RAID5: Recovering from 2-drive failure during rebuild

July 13, 2015 3 minutes read

Linux

RAID is amazing technology. It lets us take a bunch of cheap disks an arrange them in various configurations that present these disks as one large disk. A particularly popular type of RAID for home users is RAID5. A RAID5 array is typically comprised of 3 disks, however only 2/3 of the disk space is available since 1/3 of the space is used for recovery purposes if one of the disks fail. This is in fact the configuration I’ve arranged my home RAIDi in. I have a RAID5 that consists of 3 disks, 2TB each. The usable space is 4TB with the remaining 2TB used for redundancy (parity).

By design, RAID5 can easily handle a single drive failure but it turns out that single drive failure frequently leads to second drive failure which is not something that RAID5 can handle. Let me explain.

With a single drive failure, you simply purchase a new disk with similar physical characteristics and replace it in the array. When the RAID management system detects a new disk, it attempts to rebuild the array using the redundant data available on the rest of the array. This process touches every piece of data on the existing drives and sometimes causes a second drive failure. The common wisdom is that with the second drive gone it is no longer possible to rebuild the array. However depending on the actual failure type this is not necessarily so. I know because I recently went through this exact scenario.

One of my drives started throwing S.M.A.R.T. errors a few months back so I decided to replace it before it failed catastrophically. I inspected the other two drives in the array and they showed no errors. I replaced the malfunctioning disk, initiated array rebuild, and went to sleep with the rebuild process progressing nicely. In the morning, I saw that the rebuild has failed with linux kernel reporting hardware errors trying to access an existing drive in the array.

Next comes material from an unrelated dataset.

"B2GP-PLYP-D3(BJ)": 1.92, "CCSD(T)": 1.99}, "agreement": "They agree on its sign, and span 0.39 eV (24% of ωB97M-V's).", "of_which_eV": {"zero-point": -0.09, "spin–orbit": 0.0}, "dissociation_energy_of_ScCl2(SH)⁻_into_these_in_ωB97M-V_eV": 3.38}, {"ion pair": "e⁻ + ScCl2(SH) → ScCl2⁺ + SH⁻ + e⁻", "eV": {"ωB97M-V": 8.78, "PBE0-D3(BJ)": 8.82, "r²SCAN-D4": 8.76, "B2GP-PLYP-D3(BJ)": 8.94, "CCSD(T)": 8.91}, "agreement": "They agree on its sign, and span 0.18 eV (2% of ωB97M-V's).", "of_which_eV": {"zero-point": -0.07, "spin–orbit": 0.0}}]}], "notes": ["In ωB97M-V the lowest dissociative ionisation here is e⁻ + ScCl2(SH) → ScCl2⁺ + SH + 2 e⁻, at 11.04 eV. It's the lowest in the other methods too.", "In ωB97M-V the lowest dissociative attachment here is e⁻ + ScCl2(SH) → ScCl(SH) + Cl⁻, at 1.53 eV. It's the lowest in the other methods too."]}, "structures": [{"species": "ScCl2(SH)", "spin": "singlet", "in_ωB97X-D3(BJ)": {"parts": [{"part": "Sc", "count": 1, "Hirshfeld_charge_e": 0.66}, {"part": "Cl", "count": 2, "distances_Å": {"Sc–Cl": 2.277}, "Hirshfeld_charge_e": -0.24}, {"part": "SH", "count": 1, "distances_Å": {"Sc–S": 2.354}, "Hirshfeld_charge_e": -0.17}], "angles_degrees": {"Cl–Sc–Cl": [125], "Cl–Sc–S": [117, 118]}, "zero_point_energy_eV": 0.311, "harmonic_wavenumbers_cm⁻¹": "72 84 90 260 349 427 483 527 2720", "atoms_Å": "Sc 0.000 0.000 0.000; Cl -0.830 1.488 -1.511; Cl 2.077 -0.923 -0.089; S -1.414 -0.622 1.776; H -2.369 0.188 1.284"}}, {"species": "ScCl2(SH)⁺", "spin": "doublet", "⟨S²⟩_in_ωB97M-V": 0.75, "starts_relaxed": {"by the learned potential": 22, "by DFT": 8}, "in_ωB97X-D3(BJ)": {"parts": [{"part": "Sc", "count": 1, "Hirshfeld_charge_e": 0.84, "Hirshfeld_spin": 0.02}, {"part": "Cl", "count": 2, "distances_Å": {"Sc–Cl": 2.207}, "Hirshfeld_charge_e": -0.12, "Hirshfeld_spin": 0.02}, {"part": "SH", "count": 1, "distances_Å": {"Sc–S": 2.612}, "Hirshfeld_charge_e": 0.4, "Hirshfeld_spin": 0.94}], "angles_degrees": {"Cl–Sc–Cl": [119], "Cl–Sc–S": [97, 99]}, "zero_point_energy_eV": 0.299, "harmonic_wavenumbers_cm⁻¹": "30 69 92 150 289 461 508 528 2692", "atoms_Å": "Sc 0.000 0.000 0.000; Cl -0.939 1.799 -0.866; Cl 1.891 0.195 1.123; S -1.571 -0.330 2.061; H -1.250 0.904 2.506"}}, {"species": "ScCl2(SH)⁻", "spin": "doublet", "⟨S²⟩_in_ωB97M-V": 0.75, "starts_relaxed": {"by the learned potential": 22, "by DFT": 7}, "in_ωB97X-D3(BJ)": {"parts": [{"part": "Sc", "count": 1, "Hirshfeld_charge_e": 0.17, "Hirshfeld_spin": 0.95}, {"part": "Cl", "count": 2, "distances_Å": {"Sc–Cl": 2.398}, "Hirshfeld_charge_e": -0.4, "Hirshfeld_spin": 0.02}, {"part": "SH", "count": 1, "distances_Å": {"Sc–S": 2.492}, "Hirshfeld_charge_e": -0.38, "Hirshfeld_spin": 0.02}], "angles_degrees": {"Cl–Sc–Cl": [124], "Cl–Sc–S": [116, 120]}, "zero_point_energy_eV": 0.282, "harmonic_wavenumbers_cm⁻¹": "72 74 78 142 266 355 383 448 2724", "atoms_Å": "Sc 0.000 0.000 0.000; Cl -0.871 1.554 -1.606; Cl 2.232 -0.875 -0.064; S -1.571 -0.695 1.804; H -2.510 0.078 1.234"}}], "notes_on_the_results": {"doubts": ["ωB97M-V is 0.39 eV from CCSD(T) for e⁻ + ScCl2(SH) → ScCl2 + SH⁻ (and over 0.35 eV for 1 more threshold), so the main value is unsure.", "In the reference determinant of CCSD(T), ScCl2⁻ is a mixture of spins (⟨S²⟩ is 0.34, against 0.00 for a pure singlet), which makes CCSD(T) less sure."]}, "run_times": ["ωB97X-D3(BJ) relaxations of a neutral species, with its vibrations, and its single points in four functionals and with spin–orbit coupling, and its ions at that structure, its Hartree–Fock orbitals and its dipole in small fields, in PySCF, 5 runs (1 to 5 atoms): 20 to 772 s each on 4 vCPUs (AMD EPYC).", "CCSD(T) in a quadruple-zeta basis, in PySCF, 12 runs (3 to 5 atoms): 45 to 785 s each on 8 vCPUs (AMD EPYC, Intel Xeon).", "search over the ions' shapes, conformers and spins, with the learned potential OrbMol-v2, 3 runs (3 to 5 atoms): 19 to 25 s each on 4 vCPUs (AMD EPYC).", "ωB97X-D3(BJ) relaxations of a cation, with its vibrations, and its single points in four functionals and with spin–orbit coupling, in PySCF, 5 runs (1 to 5 atoms): 14 to 792 s each on 4 vCPUs (AMD EPYC).", "ωB97X-D3(BJ) relaxations of an anion, with its vibrations, and its single points in four functionals and with spin–orbit coupling, in PySCF, 5 runs (1 to 5 atoms): 13 to 697 s each on 4 vCPUs (AMD EPYC).", "search over shapes, conformers and spins, with the learned potential OrbMol-v2 (4 atoms): 17 s on 4 vCPUs (Intel Xeon).", "CCSD(T) in a quadruple-zeta basis, in PySCF, 6 runs (1 to 2 atoms): 6 to 18 s each on 4 vCPUs (AMD EPYC)."]}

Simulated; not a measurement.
{"guest": "In", "face": "Rh(211)", "about": "In in place of Rh, from the face inwards. That bears on whether it gathers at the face of a growing film of Rh, or is buried in it. The face was cut from the crystal with a = 3.81 Å. It has (111) terraces three atoms wide, between (100) steps. In r²SCAN+rVV10 a thinner clean slab has a lower magnetic state, which isn't used.", "method": "Plane-wave PAW DFT in VASP 6.6.1, with its usual datasets at 450 eV. rev-vdW-DF2 made the structures, from the proposals of the learned potential PET-MAD. RPBE, BEEF-vdW and r²SCAN+rVV10 are single points on those, with all lengths scaled to each one's own lattice. The face is an ideal one, in a small cell with no other defect, and energies are electronic unless they say otherwise. The slab is Rh56, 10.0 Å thick with its lowest 16 atoms held, in a cell of 0.71 nm² by 23.6 Å. Its k-mesh is 3×3 for structures and 4×4 shifted for energies, which are extrapolated from a Gaussian smearing of 0.2 eV, and have a dipole correction. The slab's runs have no spin, and each state was tested for a magnet from one start in rev-vdW-DF2. Against rev-vdW-DF2's, lengths are +1.2% in RPBE, +1.2% in BEEF-vdW, -0.3% in r²SCAN+rVV10. The guest is counted from InH3 less 3/2 H2, in the gas, and the atom that it replaces from solid Rh.", "search": "One Rh atom was replaced in each of 4 of its planes. At each site, PET-MAD relaxed 32 starts up to 1.5 Å off the site, and DFT the lowest one or two that stayed within 2.4 Å of it and left the other atoms on theirs. Any structure in which whole planes of the film had slid was set aside, even if lower, since these values are for the unfaulted film. The guest may be lower between the atoms or on top of the face, which isn't calculated here, and nor is any barrier.", "known_errors": ["Our check against measurements, mostly quoted ones, had only lone atoms in pure metals, with no halogen and only two on a lattice site. It added the interstitials' zero-point energies. For the deepest H's energy against the enthalpy of solution in the bulk, in 13 cases (H), rev-vdW-DF2 was off by a mean 0.11 eV (26% of their mean size), and by 23% in the changes between them, which missed our mark. The first figure is 43% in RPBE, 54% in BEEF-vdW and 22% in r²SCAN+rVV10. 1 more hadn't ended. For the face's state against the deepest, beside the enthalpy of segregation, in 13 cases (C, S, Si and H), rev-vdW-DF2 was off by a mean 0.24 eV (21% of their mean size), and by 53% in the changes between them, which missed our mark. The first figure is 23% in RPBE, 24% in BEEF-vdW and 29% in r²SCAN+rVV10. 2 more hadn't ended. Those on a lattice site were off by 0.70 eV (50%) and 0.75 eV (79%), against measurements that we had marked beforehand as weak.", "In random samples, the differences between a case's states and tops moved by a mean 0.01 eV (1% of their mean size) and at most 0.06 eV, in 94 cases, with two more k-points each way in rev-vdW-DF2.", "Our DFT code, a second code with its own datasets, differed on those by a mean 0.01 eV (1% of their mean size) and at most 0.13 eV, in 93 cases, and in r²SCAN+rVV10 by a mean 0.02 eV (2% of their mean size) and at most 0.14 eV, in 93 cases. It didn't repeat the formation energies.", "On lattice sites, a larger slab moved those differences in rev-vdW-DF2 by a mean 0.12 eV (18% of their mean size) and at most 0.53 eV, in 9 cases, and the formation energies by a mean 0.10 eV (6% of their mean size) and at most 0.59 eV, in 10 cases.", "Between the atoms, the error from the slab's size hasn't yet been measured.", "With three times the starts, on the same potential, 1 of 102 states and 0 of 4 tops were new or over 0.05 eV lower."], "sites": [{"site_under_the_outermost_atoms_Å": 0.0, "the_guest_lies": "in the site", "formation_energy_eV": {"rev-vdW-DF2": -4.14, "RPBE": -3.51, "BEEF-vdW": -3.9, "r²SCAN+rVV10": -4.25, "range": "0.74 eV, 19% of their mean size", "signs": "agree"}, "energy_over_that_at_4.5_Å_eV": {"rev-vdW-DF2": -2.01, "RPBE": -1.76, "BEEF-vdW": -1.73, "r²SCAN+rVV10": -1.97, "range": "0.28 eV, 15% of their mean size", "signs": "agree"}, "in_rev-vdW-DF2": {"move_off_the_site_Å": 0.37, "height_over_the_clean_face's_outermost_atoms_Å": 0.35, "nearest_neighbours_Å": {"Rh": [2.78, 2.78, 2.81, 2.85, 2.85, 2.89, 2.89]}, "bader_charge_e": 0.5, "largest_move_of_a_film_atom_Å": 0.07, "it_and_its_neighbours_Å": "In 0.00 0.00 0.35; Rh 1.67 2.19 0.02; Rh -1.81 -2.08 0.02; Rh 1.69 -1.38 -1.42; Rh -0.90 2.49 -0.72; Rh -2.62 0.39 -0.72; Rh 0.83 1.06 -2.21; Rh -0.87 -1.02 -2.21"}}, {"site_under_the_outermost_atoms_Å": 0.7, "the_guest_lies": "in the site", "formation_energy_eV": {"rev-vdW-DF2": -3.78, "RPBE": -3.22, "BEEF-vdW": -3.6, "r²SCAN+rVV10": -3.93, "range": "0.71 eV, 20% of their mean size", "signs": "agree"}, "energy_over_that_at_4.5_Å_eV": {"rev-vdW-DF2": -1.64, "RPBE": -1.47, "BEEF-vdW": -1.43, "r²SCAN+rVV10": -1.65, "range": "0.22 eV, 14% of their mean size", "signs": "agree"}, "in_rev-vdW-DF2": {"move_off_the_site_Å": 0.56, "height_over_the_clean_face's_outermost_atoms_Å": -0.19, "nearest_neighbours_Å": {"Rh": [2.74, 2.74, 2.75, 2.75, 2.79, 2.79, 3.09, 3.09, 3.14]}, "bader_charge_e": 0.6, "largest_move_of_a_film_atom_Å": 0.05, "it_and_its_neighbours_Å": "In 0.00 0.00 -0.19; Rh 0.99 -2.54 0.01; Rh 2.69 -0.46 0.01; Rh -2.44 0.23 -1.43; Rh -0.71 2.34 -1.43; Rh -1.57 -2.25 -0.71; Rh 1.89 1.98 -0.71; Rh -0.70 -1.14 -2.97; Rh 0.98 0.92 -2.97; Rh 1.85 -1.51 -2.23"}}, {"site_under_the_outermost_atoms_Å": 2.2, "the_guest_lies": "in the site", "formation_energy_eV": {"rev-vdW-DF2": -2.51, "RPBE": -2.11, "BEEF-vdW": -2.54, "r²SCAN+rVV10": -2.71, "range": "0.60 eV, 24% of their mean size", "signs": "agree"}, "energy_over_that_at_4.5_Å_eV": {"rev-vdW-DF2": -0.37, "RPBE": -0.36, "BEEF-vdW": -0.36, "r²SCAN+rVV10": -0.43, "range": "0.07 eV, 18% of their mean size", "signs": "agree"}, "in_rev-vdW-DF2": {"move_off_the_site_Å": 0.02, "height_over_the_clean_face's_outermost_atoms_Å": -2.21, "nearest_neighbours_Å": {"Rh": [2.68, 2.68, 2.7, 2.72, 2.73, 2.73, 2.74, 2.74, 2.76, 2.76, 2.78, 2.78]}, "bader_charge_e": 0.76, "largest_move_of_a_film_atom_Å": 0.09, "it_and_its_neighbours_Å": "In 0.00 0.00 -2.21; Rh -0.91 -1.05 0.07; Rh 0.85 1.10 0.07; Rh 1.71 -1.40 -3.76; Rh -1.72 1.41 -0.65; Rh 1.73 2.12 -2.21; Rh -1.73 -2.12 -2.21; Rh 0.86 1.08 -4.58; Rh -0.89 -1.06 -4.58; Rh -0.89 2.49 -3.00; Rh -2.62 0.38 -3.00; Rh 2.61 -0.34 -1.33; Rh 0.86 -2.49 -1.33"}}, {"site_under_the_outermost_atoms_Å": 4.5, "the_guest_lies": "in the site", "formation_energy_eV": {"rev-vdW-DF2": -2.14, "RPBE": -1.75, "BEEF-vdW": -2.17, "r²SCAN+rVV10": -2.28, "range": "0.53 eV, 25% of their mean size", "signs": "agree"}, "in_rev-vdW-DF2": {"move_off_the_site_Å": 0.03, "height_over_the_clean_face's_outermost_atoms_Å": -4.52, "nearest_neighbours_Å": {"Rh": [2.73, 2.73, 2.74, 2.74, 2.74, 2.74, 2.74, 2.74, 2.74, 2.75, 2.75, 2.75]}, "bader_charge_e": 0.72, "largest_move_of_a_film_atom_Å": 0.09, "it_and_its_neighbours_Å": "In 0.00 0.00 -4.52; Rh -2.59 0.35 -5.31; Rh -0.86 2.47 -5.31; Rh 1.74 -1.42 -6.09; Rh -0.84 -1.07 -2.14; Rh 0.88 1.04 -2.14; Rh -0.84 -1.07 -6.90; Rh 0.88 1.04 -6.90; Rh 0.87 -2.47 -3.71; Rh 2.60 -0.35 -3.71; Rh -1.74 1.42 -2.93; Rh -1.73 -2.14 -4.53; Rh 1.75 2.13 -4.53"}}], "run_times": ["rev-vdW-DF2 single points on a crystal at several volumes in VASP (1 atoms): 361 s on 16 vCPUs (AMD EPYC).", "RPBE single points on a crystal at several volumes in VASP (1 atoms): 28 s on 16 vCPUs (Intel Xeon).", "BEEF-vdW single points on a crystal at several volumes in VASP (1 atoms): 242 s on 16 vCPUs (Intel Xeon).", "r²SCAN+rVV10 single points on a crystal at several volumes in VASP (1 atoms): 82 s on 16 vCPUs (AMD EPYC).", "a search with the learned potential PET-MAD, 5 runs (56 atoms): 53 to 77 s each on 16 vCPUs (AMD EPYC, Intel Xeon).", "rev-vdW-DF2 relaxation of a slab in VASP, with the learned potential PET-MAD choosing the steps, 6 runs (56 atoms): 1,127 to 1,646 s each on 16 vCPUs (AMD EPYC, Intel Xeon).", "rev-vdW-DF2 single point on a slab in VASP, with Bader's charges by critic2, 5 runs (56 atoms): 820 to 1,546 s each on 16 vCPUs (AMD EPYC, Intel Xeon).", "RPBE, BEEF-vdW and r²SCAN+rVV10 single points on a slab in VASP, 5 runs (56 atoms): 3,254 to 6,492 s each on 16 vCPUs (AMD EPYC, Intel Xeon).", "rev-vdW-DF2 test for spin in VASP, 5 runs (56 atoms): 4,342 to 13,640 s each on 16 vCPUs (AMD EPYC).", "rev-vdW-DF2 relaxation of a molecule, and its single points in four functionals, in VASP, 2 runs (2 to 4 atoms): 132 to 344 s each on 16 vCPUs (AMD EPYC)."]}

At this point in time my RAID5 looked like this:

Disk 1: Healthy (from original array)
Disk 2: Hardware failure #2 (from original array)
Disk 3: Blank (new disk to replace hardware failure #1)

At this point I despaired and gave up on the whole affair. I knew I had backups for the most important data (family pictures) I really didn’t save anything other than that: school projects, music. While it wasn’t catastrophic, the idea of trying to recover all of this data manually was too heartbreaking so I wanted to give my RAID one more chance. I started googling.

Turns out that hard drive failures may be localized and a wonderful tool called ddrescue may be the way out. During the rebuild RAID software reads the data from the drive sequentially and aborts when it encounters an error. ddrescue attempts to avoid the damaged sectors by reading the data forwards and backwards. So, I purchased another empty disk and managed to copy the data off the damaged disk. At the end of the process ddrescue reported that it failed to copy 140kBytes or so, which everything considered is not so bad. I added the drives back to the array and it worked! The rebuild went smoothly and now I’m back to a functioning 3 disk RAID5 array. Even though 140kB are technically gone, I haven’t been able to identify what’s missing. Some sort of checksumming would be great for next time.

So, it is possible to recover from two disk failure on Linux software RAID5 depending on the actual failure condition. In the future, I’ll be more proactive in replacing drives. Additionally it makes sense to increase the number of drives in the array to increase fault tollerance. Finally, it would be nice to have some automated monitoring, perhaps with monit and pushbullet.